Can something executed in parallel be slower than a sequential version (with a slight change in code logic)?

Hi,

I have a more subjective question that came about during my work on one of the puzzles. Where I was able to make a problem execute in parallel instead of sequential without any 'known' overhead I take on after my conversion of the block of code. It takes around 3 minutes to do the exact same thing in parallel against a 1 minute execution time in the sequential version. I would love to be more specific about the problem but that would go against the requirements of this assignment. Again can something done in parallel which is pretty much what is done in the sequential version be slower?

Platform: Mac OS X (using the CPU right now)

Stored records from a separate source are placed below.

- ordered CdSiP1.5As0.5 [C2]: vdW-DF3-opt2 V/N 22.0 Å³ per atom
- Cr2GaC (chromium gallium carbide) [C2/m]: PBEsol+DMFT maximum long-time d-shell magnetic moment in the paramagnetic phase 0.529 Bohr magnetons, maximum short-time (τ = 0) d-shell moment 1.988 Bohr magnetons, ratio of the quasiparticle effective mass to the band mass 1.475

Calculated properties

formula & space group & case & method & remark & result \\
\hline
PbCd₄SeTe₄ & R3m, #160 & - & PBEsol & - & volume 35.0 Å³ per atom \\
CaMgPt6O8 & Pm-3 & - & MACE-MPA-0 (machine-learned potential) & without LO-TO splitting & highest zone-center phonon frequency 525 cm⁻¹ \\
silver antimony diselenide & P4/mmm, #123 & +0.75% uniaxial strain along [110] & PET-OMat-S (machine-learned potential) & - & volume 24.2 Å³ per atom \\
SrAu5 & P6/mmm & -0.75% uniaxial strain along [0001] & PBE & - & lowest optical phonon at the zone centre (negative if imaginary) 41.07 cm⁻¹ \\
Li2TiWF12 & R-3m & -1.5% biaxial strain in the (0001) plane & PBE+D3(BJ) & - & energy relative to the unstrained cell 1.991 meV/atom; mean in-plane stress, positive in tension -0.855 GPa \\
GeSe & - & sheet & r2SCAN & - & hole mass (harmonic mean over directions) 0.185 m_e \\
Ag3Cu3Sn2 & Pm & +1.5% uniaxial strain along [010], other dimensions held & LDA & - & density of states within about 0.2 eV of the Fermi level 0.257 states/eV per atom; energy relative to the unstrained cell 1.793 meV/atom; uniaxial stress, positive in tension 2.614 GPa \\
TiSiC₂ & R3m, #160 & on the lattice of ZrSiC2 & r2SCAN & - & lowest optical phonon at the zone centre (negative if imaginary) 189.4 cm⁻¹; mean electronic relative permittivity 11.86; long-wavelength refractive index (mean over directions) 3.445 \\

* delafossite CuAlO2 (R-3m): HSE06 calculated widest gap in the density of states around EF 3.598 eV, calculated E_LUMO − E_HOMO 3.598 eV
{"formula": "monolayer antimonene on PtTe2", "xc": "r2SCAN+rVV10", "unrelaxed work of separation [J/m²]": 0.334, "spacing [Å]": 3.041, "work function of the contact [eV]": 4.429, "change of vacuum level on adding the sheet [eV]": -0.094}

formula & space group & case & functional & remark & volume [Å³/atom] & expt. \\
\hline
Li2BeSiO4 & Pc & +1.5% uniaxial strain along [010] & optB88-vdW & doubtful: the cell isn't fully relaxed & 9.1 & unstrained Li2BeSiO4 (Pc): volume 8.88 Å³/atom (diffraction) \\
LiSiNO & Pca21 & - & PET-OMAD-S (machine-learned potential) & - & 9.8 & - \\
SnZnS2 & P-6m2 & - & rVV10 & - & 27.8 & - \\
Tl$_2$VCS & P-6m2 & spin polarisation off & SCAN & - & 19.6 & - \\
zinc-blende InSb & F-43m & +2.4% uniaxial strain along [111] & DFT-PBE & - & 37.0 & unstrained InSb (F-43m): volume 34.12 Å³/atom (diffraction) \\
anti-Ruddlesden–Popper Ca$_4$As$_2$O & I4/mmm & +2% [001] uniaxial strain & MACE-MPA-0 (machine-learned potential) & - & 23.5 & - \\
ordered Cd$_{0.8}$Hg$_{0.2}$S$_{0.4}$Te$_{0.6}$ & Cm & under biaxial strain of -2% in the (100) plane & DFT-PBE & - & 31.4 & - \\
ordered GaP$_{0.5}$Sb$_{0.5}$ & P-4m2 & - & PBE+D3(BJ) & - & 24.5 & - \\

We ran r2SCAN+U on sodium titanium tantalum oxide (NaTiTaO$_{5}$) (space group C2/c) and found that its heat of formation is -3.06 eV/atom.
We ran PBE on magnesium manganese nitride (MgMnN$_{2}$) (space group Fd-3m) and found that its heat of formation is -0.56 eV/atom.
When tetragonal Ruddlesden-Popper Sr$_{3}$Hf$_{2}$O$_{7}$ (space group I4/mmm) is calculated with HSE06+D3, the heat of formation is -3.43 eV/atom.
When sodium strontium arsenide (NaSrAs) (space group P6$_{3}$/mmc) is calculated with HSEsol, the heat of formation is -0.91 eV/atom.
When Pb3SI3Br (space group P21/m) is calculated with PBE, the heat of formation is -0.67 eV/atom.
When Ca2SiSe4 (space group Fd-3m) is calculated with r2SCAN+rVV10, the heat of formation is -1.37 eV/atom.
We ran r2SCAN+U on tavorite-type Li$_{2}$V(PO$_{4}$)F and found that its heat of formation is -2.63 eV/atom.
When intermetallic NbAuAl (space group P4$_{1}$22) is calculated with r²SCAN, the heat of formation is -0.39 eV/atom.
When LiSnN (space group R3m) is calculated with vdW-DF-cx, the heat of formation is -0.27 eV/atom.
We ran HSE06 on Na$_{2}$HfTeO$_{6}$ (space group P2$_{1}$/c) and found that its heat of formation is -2.11 eV/atom.
We ran HSE06 on Pb$_{2}$Cl$_{3}$F (space group Fdd2) and found that its heat of formation is -1.47 eV/atom.
We ran PBE on Lu2O2(SO4) (space group C2/c) and found that its heat of formation is -2.60 eV/atom.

other tidbits to the problem: user time is 1m38 seconds and real time is 24.083 seconds. (for the parallel version) with a 12 second real time and 10 second user time in the sequential version.

Yes, it can definitely be slower. Some common causes are:

Not enough work happening in each task (i.e. agglomeration too low), due to under-estimating the compute intensity at each point.
Some kind of hidden communication or contention at the hardware level, usually due to some kind of hidden sharing or at the hardware level. For example an atomic variable, or an array where different tasks are writing to different but adjacent memory locations (fighting over cache lines).
Some kind of hidden synchronisation due to a function call that contains some kind of lock. Library functions like printf, malloc, new, and so-on often contain mutual exclusion to serialise access.
(Less common) Converting a piece of code from inline code to a lambda or kernel can remove an optimisation opportunity that the compiler was able to see when it was inline. This is usually related to poor agglomeration, though it can sometimes be related to calculations that should be hoisted outside of loops.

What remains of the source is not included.